▶ **To do**:
1. According to the notebook on global shark attacks, which CSV file is read into the data frame?
2. List every color name that is passed to a plot in the notebook on global shark attacks, along with the type of bar plot (bar or barh) it is used for, and also give each title set for a plot.

Today we are looking global shark attacks
Source: https://www.kaggle.com/teajay/global-shark-attacks
import pandas as pd
df = pd.read_csv("attacks.csv", encoding = "ISO-8859-1")
df['Year_cleaned'] = df[df['Year']>1930]['Year']
Years_values = df['Year_cleaned'].value_counts().sort_index()
%matplotlib inline
Years_values.plot(title="Shark Attacks per year")
<matplotlib.axes._subplots.AxesSubplot at 0x7f3f3d262748>
#Kommentar: Alter der angegriffenen Menschen
df['Age_Clean'] = df['Age'].str.extract("([0-9]+)", expand=False).dropna().astype(int)
age_values = df['Age_Clean'].value_counts().sort_index()
age_values.plot(style=".",title = "Age of victims")
<matplotlib.axes._subplots.AxesSubplot at 0x7f3f35404be0>
df.groupby("Activity")\
.filter(lambda x: len(x) > 100)\
.Activity.value_counts()\
.plot.bar(color='grey')
<matplotlib.axes._subplots.AxesSubplot at 0x7f3f3533ba90>
sharks = df['Species '].value_counts()
sharks[sharks>50].plot.barh(color='purple')

▶ **Raw data**:
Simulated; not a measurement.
{"formula": "Sc4NiB14", "space_group": "P4/mnc", "property": "Bader charges", "method": {"name": "r²SCAN, with Bader's analysis of the density", "program": "our DFT code", "known_error": "In our tests on over 100 crystals, our DFT code's and VASP's mean charges of an element differed by 0.01 e in the median, and by about 0.3 e at most, in perchlorates, where our DFT code's match a calculation with all the electrons."}, "notes": ["Sites are numbered by element in the order of the structure's list, and are given only where an element's atoms differ by 0.05 e or more.", "A Bader charge is not an oxidation state: in a salt it's usually smaller, and in an alloy it also counts how the atoms share the space.", "Our own script averages the atoms' charges, and gives any maximum of the density on a bond between two like atoms of a non-metal or metalloid to those atoms.", "Electrons between the atoms, as in an electride, count as an atom's unless the density has a maximum there."], "structure": {"cell": {"a": 7.027, "c": 7.169}, "sites": [["Sc", "8h", 0.195, 0.3347, 0], ["Ni", "2a", 0, 0, 0], ["B", "4e", 0, 0, 0.3881], ["B", "8g", 0.0871, 0.5871, 0.25], ["B", "16i", 0.0384, 0.8224, 0.2297]], "relaxed_in": "r²SCAN", "starting_structure": "a guess, made by putting other elements into another crystal's structure, and relaxing or resizing it with learned potentials"}, "values": {"mean_charges_e": {"Sc": 1.7, "Ni": -0.14, "B": -0.48}, "charges_of_unlike_sites_e": {"B1": -0.58, "B2": -0.35, "B3": -0.51}, "mean_basin_volumes_Å3": {"Sc": 9.9, "Ni": 10.3, "B": 9.1}}, "ground_state": {"method": "r²SCAN", "program": "our DFT code", "energy_above_hull_meV_per_atom": 0, "magnetic_order": "none"}, "run_times": {"this_property": ["Our DFT code, r²SCAN single point with Bader charges (38 atoms, 250 k-points): 31 s on 16 vCPUs (Intel Xeon)."]}}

▶ **Results**:
1. attacks.csv

2.
Colors:
- grey (bar)
- purple (barh)

Titles:
- Shark Attacks per year
- Age of victims